I know there are several ways to do this in Java and C that are nice, but in C++ I can't seem to find a way to easily implement a string trimming function.
This is what I currently have:
string trim(string& str)
{
size_t first = str.find_first_not_of(' ');
size_t last = str.find_last_not_of(' ');
return str.substr(first, (last-first+1));
}
but whenever I try and call
trim(myString);
I get the compiler error
/tmp/ccZZKSEq.o: In function `song::Read(std::basic_ifstream<char,
std::char_traits<char> >&, std::basic_ifstream<char, std::char_traits<char> >&, char const*, char const*)':
song.cpp:(.text+0x31c): undefined reference to `song::trim(std::string&)'
collect2: error: ld returned 1 exit status
I am trying to find a simple and standard way of trimming leading and trailing whitespace from a string without it taking up 100 lines of code, and I tried using regex, but could not get that to work as well.
I also cannot use Boost.
Your code is fine. What you are seeing is a linker issue.

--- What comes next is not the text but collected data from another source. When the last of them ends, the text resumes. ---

Simulation summary

PBE predicts that Al1 N2 Sc1 in Pna2_1, #33 has a lattice parameter a of 5.780 Å, a lattice parameter b of 6.781 Å, a cell parameter along the c axis of 5.030 Å, a density ρ of 3.367 g/cm3 and an average distance from each atom to its closest neighbor of 1.946 Å.
rVV10 predicts that C2 Ge3 Si1 in P3m1, #156 (at 3 GPa) has a lattice parameter a of 3.119 Å, a cell parameter along the c axis of 10.94 Å, a density ρ of 4.866 g/cm3, an average distance from each atom to its closest neighbor of 2.031 Å, a minimum distance from Ge to its nearest neighbors of 1.931 Å and a maximum distance from Ge to its first-shell neighbors of 2.509 Å.
PBEsol predicts that Ba1 Cu1 F4 in Cmc2_1, #36 (+2% uniaxial strain along [100]) has a lattice parameter a of 4.433 Å, a lattice parameter b of 13.86 Å, a cell parameter along the c axis of 5.526 Å, a density ρ of 5.415 g/cm3, an average distance from each atom to its closest neighbor of 2.094 Å and a minimum distance from Cu to its nearest neighbors of 1.911 Å. In experiments on Ba1 Cu1 F4 (Cmc21), a = 4.476, b = 13.972, c = 5.551 Å (diffraction, on the paper's own axes).
PBE predicts that rock-salt HfC in Fm-3m, #225 has a lattice parameter a of 4.658 Å, a density ρ of 12.52 g/cm3 and an average distance from each atom to its closest neighbor of 2.329 Å. When HfC (Fm-3m) is measured, a = 4.64 Å (powder, X-ray diffraction) and the density is 12.6 g/cm³ (NaCl type).
PBEsol gives Nb1 O8 Ta1 Y2 in C2, #5 a lattice parameter a of 6.963 Å, a lattice parameter b of 10.90 Å, a cell parameter along the c axis of 5.046 Å, a density ρ of 6.644 g/cm3, an average distance from each atom to its closest neighbor of 1.957 Å and a β (conventional cell) of 130.9 degrees.
PBEsol gives BaSrPt2As2 in P-3m1 (-3% uniaxial strain along [11-20]) a lattice parameter a of 4.293 Å, a cell parameter along the c axis of 9.306 Å, a density ρ of 8.764 g/cm3, an average distance from each atom to its closest neighbor of 2.741 Å, a minimum distance from Pt to its nearest neighbors of 2.444 Å and a maximum distance from Pt to its first-shell neighbors of 2.464 Å.
PBE predicts that K1 O12 P3 Sn4 in R3c, #161 (-2.4% biaxial strain in the (0001) plane) has a lattice parameter a of 9.852 Å, a cell parameter along the c axis of 25.47 Å, a density ρ of 3.717 g/cm3, an average distance from each atom to its closest neighbor of 1.735 Å, a minimum distance from O to its nearest neighbors of 1.550 Å and a maximum distance from O to its first-shell neighbors of 1.560 Å. As measured, unstrained K1 O12 P3 Sn4 (R3c) has a density of 3.999 g/cm³ (X-ray density, X-ray diffraction). As measured, unstrained K1 O12 P3 Sn4 (R3c) has a = 9.734, c = 24.475 Å (293 K, diffraction).
PBEsol gives ScMn2Sb2 in P-3m1 a lattice parameter a of 4.260 Å, a cell parameter along the c axis of 6.699 Å, a density ρ of 6.283 g/cm3, an average distance from each atom to its closest neighbor of 2.654 Å, a minimum distance from Sc to its nearest neighbors of 2.936 Å and a maximum distance from Sc to its first-shell neighbors of 2.936 Å.
PBEsol predicts that InGa2N2As in P3m1 (-2% biaxial strain in the (11-20) plane) has a lattice parameter a of 3.509 Å, a cell parameter along the c axis of 8.763 Å, a density ρ of 6.236 g/cm3, an average distance from each atom to its closest neighbor of 2.069 Å, a minimum distance from In to its nearest neighbors of 2.150 Å and a maximum distance from In to its first-shell neighbors of 2.161 Å.
r2SCAN predicts that Ga2Al2SiO8 in Cm (+1.5% biaxial strain in the (001) plane) has a lattice parameter a of 12.24 Å, a lattice parameter b of 2.945 Å, a cell parameter along the c axis of 9.165 Å, a density ρ of 4.368 g/cm3, an average distance from each atom to its closest neighbor of 1.799 Å and a minimum distance from Ga to its nearest neighbors of 1.821 Å.
PBEsol predicts that Ge2 Ni3 Pd1 Si2 in Pm, #6 (+3% uniaxial strain along [001]) has a lattice parameter a of 5.304 Å, a lattice parameter b of 3.364 Å, a cell parameter along the c axis of 5.963 Å, a density ρ of 7.554 g/cm3, an average distance from each atom to its closest neighbor of 2.329 Å and a minimum distance from Si to its nearest neighbors of 2.299 Å.
PBE gives Al1 In2 N3 in P-3m1, #164 a lattice parameter a of 3.179 Å, a cell parameter along the c axis of 7.877 Å, a density ρ of 7.194 g/cm3, an average distance from each atom to its closest neighbor of 2.222 Å, a minimum distance from Al to its nearest neighbors of 2.140 Å and a maximum distance from Al to its first-shell neighbors of 2.140 Å.
PBE gives Co8 Ir1 Rh1 in P3m1, #156 (+1.5% biaxial strain in the (0001) plane) a lattice parameter a of 2.626 Å, a cell parameter along the c axis of 20.18 Å, a density ρ of 10.56 g/cm3, an average distance from each atom to its closest neighbor of 2.504 Å, a minimum distance from Ir to its nearest neighbors of 2.609 Å and a maximum distance from Ir to its first-shell neighbors of 2.626 Å.
PBE gives Sn5Ge2Si3 in R3m a lattice parameter a of 4.322 Å, a cell parameter along the c axis of 53.40 Å, a density ρ of 4.745 g/cm3, an average distance from each atom to its closest neighbor of 2.558 Å, a minimum distance from Sn to its nearest neighbors of 2.641 Å and a maximum distance from Sn to its first-shell neighbors of 2.880 Å.
PBEsol gives Ag3Cu2NiSn2 in Pmm2 (-0.5% biaxial strain in the (010) plane) a lattice parameter a of 4.447 Å, a lattice parameter b of 5.677 Å, a cell parameter along the c axis of 4.993 Å, a density ρ of 9.838 g/cm3, an average distance from each atom to its closest neighbor of 2.698 Å and a minimum distance from Ni to its nearest neighbors of 2.641 Å.
PBEsol gives cubic LaCoO3 (at 1.5 GPa) a lattice parameter a of 3.768 Å, a density ρ of 7.628 g/cm3, an average distance from each atom to its closest neighbor of 2.040 Å, a minimum distance from Co to its nearest neighbors of 1.884 Å, a maximum distance from Co to its first-shell neighbors of 1.884 Å and a volume change of -0.691 %. Measurements on LaCoO3 (Pm-3m) at ambient pressure find a = 3.82 Å (diffraction). Measurements on LaCoO3 (perovskite, R-3c) at ambient pressure find a density of 7.3 g/cm³ (from unit-cell volume).
PBEsol gives Li2CoGeO4 in P2/m (+1% uniaxial strain along [010]) a lattice parameter a of 5.058 Å, a lattice parameter b of 2.887 Å, a cell parameter along the c axis of 5.174 Å, a density ρ of 4.910 g/cm3, an average distance from each atom to its closest neighbor of 1.979 Å and a minimum distance from Ge to its nearest neighbors of 1.875 Å.
PBEsol gives Sn3GeSi2N8 in Pm (+3% biaxial strain in the (001) plane) a lattice parameter a of 8.416 Å, a lattice parameter b of 3.269 Å, a cell parameter along the c axis of 8.175 Å, a density ρ of 5.061 g/cm3, an average distance from each atom to its closest neighbor of 1.843 Å and a minimum distance from Sn to its nearest neighbors of 1.988 Å.
PBE gives Nb3 O8 Ta1 in Pmmm, #47 a lattice parameter a of 2.915 Å, a lattice parameter b of 7.021 Å, a cell parameter along the c axis of 7.026 Å, a density ρ of 6.785 g/cm3 and an average distance from each atom to its closest neighbor of 2.028 Å.
PBE+D3(BJ) gives As2 Se3 in C2/m, #12 a lattice parameter a of 13.25 Å, a lattice parameter b of 3.749 Å, a cell parameter along the c axis of 9.278 Å, a density ρ of 5.607 g/cm3, an average distance from each atom to its closest neighbor of 2.533 Å and a β (conventional cell) of 96.02 degrees. In the lab, it shows a = 13.37, b = 3.73, c = 9.31 Å (powder, diffraction, on the paper's own axes). In the lab, As2 Se3 (amorphous, glass) shows a density of 4.64 g/cm³.
PBE+U gives EuNbF7 in P21/m a lattice parameter a of 4.994 Å, a lattice parameter b of 7.358 Å, a cell parameter along the c axis of 6.850 Å and a β (conventional cell) of 94.40 degrees.
PBE+D3(BJ) gives Hg6 P1 Sb1 in P-6m2, #187 a lattice parameter a of 6.122 Å, a cell parameter along the c axis of 5.756 Å, a density ρ of 12.05 g/cm3 and an average distance from each atom to its closest neighbor of 3.041 Å.
PBEsol gives C3 Ge3 Si5 Sn1 in P3m1, #156 a lattice parameter a of 3.056 Å, a cell parameter along the c axis of 22.57 Å, a density ρ of 4.668 g/cm3 and an average distance from each atom to its closest neighbor of 2.201 Å.
PBEsol predicts that CaCu5-type LaCo5 in P6/mmm, #191 has a lattice parameter a of 4.928 Å, a cell parameter along the c axis of 3.925 Å, a density ρ of 8.721 g/cm3 and an average distance from each atom to its closest neighbor of 2.494 Å. Measurements on it find a = 5.105, c = 3.996 Å (CaCu5 type) and a density of 8.03 g/cm³ (approximate).
PBEsol predicts that NaMnO2 in P2/c (-1.6% biaxial strain in the (010) plane) has a lattice parameter a of 2.787 Å, a lattice parameter b of 6.352 Å, a cell parameter along the c axis of 5.451 Å, a density ρ of 4.392 g/cm3, an average distance from each atom to its closest neighbor of 2.008 Å and a minimum distance from Na to its nearest neighbors of 2.325 Å. In the lab, unstrained NaMnO2 (β, Pmmn) shows a density of 4.2 g/cm³.
r2SCAN predicts that Hf3 O8 Sn1 in P-4m2, #115 (at 2 GPa) has a lattice parameter a of 3.553 Å, a cell parameter along the c axis of 10.44 Å, a density ρ of 9.857 g/cm3, an average distance from each atom to its closest neighbor of 2.038 Å, a minimum distance from Hf to its nearest neighbors of 2.034 Å and a maximum distance from Hf to its first-shell neighbors of 2.039 Å.
PBE predicts that B2 C2 Fe1 Lu2 in Ibam, #72 has a lattice parameter a of 7.648 Å, a lattice parameter b of 9.645 Å and a cell parameter along the c axis of 5.044 Å.
PBEsol gives Co7 Fe1 in P-6m2, #187 a lattice parameter a of 4.910 Å, a cell parameter along the c axis of 3.997 Å, a density ρ of 9.320 g/cm3, an average distance from each atom to its closest neighbor of 2.448 Å, a minimum distance from Fe to its nearest neighbors of 2.454 Å and a maximum distance from Fe to its first-shell neighbors of 2.455 Å.
PBE+D3(BJ) gives WMoP2Br2 in P-6m2 a lattice parameter a of 3.195 Å, a cell parameter along the c axis of 12.18 Å, a density ρ of 7.733 g/cm3, an average distance from each atom to its closest neighbor of 2.538 Å, a minimum distance from Br to its nearest neighbors of 2.630 Å and a maximum distance from Br to its first-shell neighbors of 2.630 Å.
PBE predicts that Cd2 F8 K1 Sc1 in Cm, #8 (+0.75% uniaxial strain along [010]) has a lattice parameter a of 17.35 Å, a lattice parameter b of 4.155 Å, a cell parameter along the c axis of 6.574 Å, a density ρ of 3.270 g/cm3, an average distance from each atom to its closest neighbor of 2.104 Å and a minimum distance from Sc to its nearest neighbors of 1.927 Å.
rev-vdW-DF2 gives YGe2SbTe5 in P3m1 (-0.75% biaxial strain in the (0001) plane) a lattice parameter a of 4.243 Å, a cell parameter along the c axis of 17.32 Å, a density ρ of 6.111 g/cm3, an average distance from each atom to its closest neighbor of 2.971 Å, a minimum distance from Sb to its nearest neighbors of 2.981 Å and a maximum distance from Sb to its first-shell neighbors of 3.265 Å.
PBE predicts that C8 Si7 Sn1 in R3m, #160 (+1% biaxial strain in the (0001) plane) has a lattice parameter a of 3.188 Å, a cell parameter along the c axis of 62.08 Å, a density ρ of 3.750 g/cm3, an average distance from each atom to its closest neighbor of 1.907 Å, a minimum distance from Si to its nearest neighbors of 1.852 Å and a maximum distance from Si to its first-shell neighbors of 1.943 Å.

If you put your code in a single file like this:
#include <iostream>
#include <string>
using namespace std;
string trim(const string& str)
{
size_t first = str.find_first_not_of(' ');
if (string::npos == first)
{
return str;
}
size_t last = str.find_last_not_of(' ');
return str.substr(first, (last - first + 1));
}
int main() {
string s = "abc ";
cout << trim(s);
}
then do g++ test.cc
and run a.out, you will see it works.
You should check if the file that contains the trim
function is included in the link stage of your compilation process.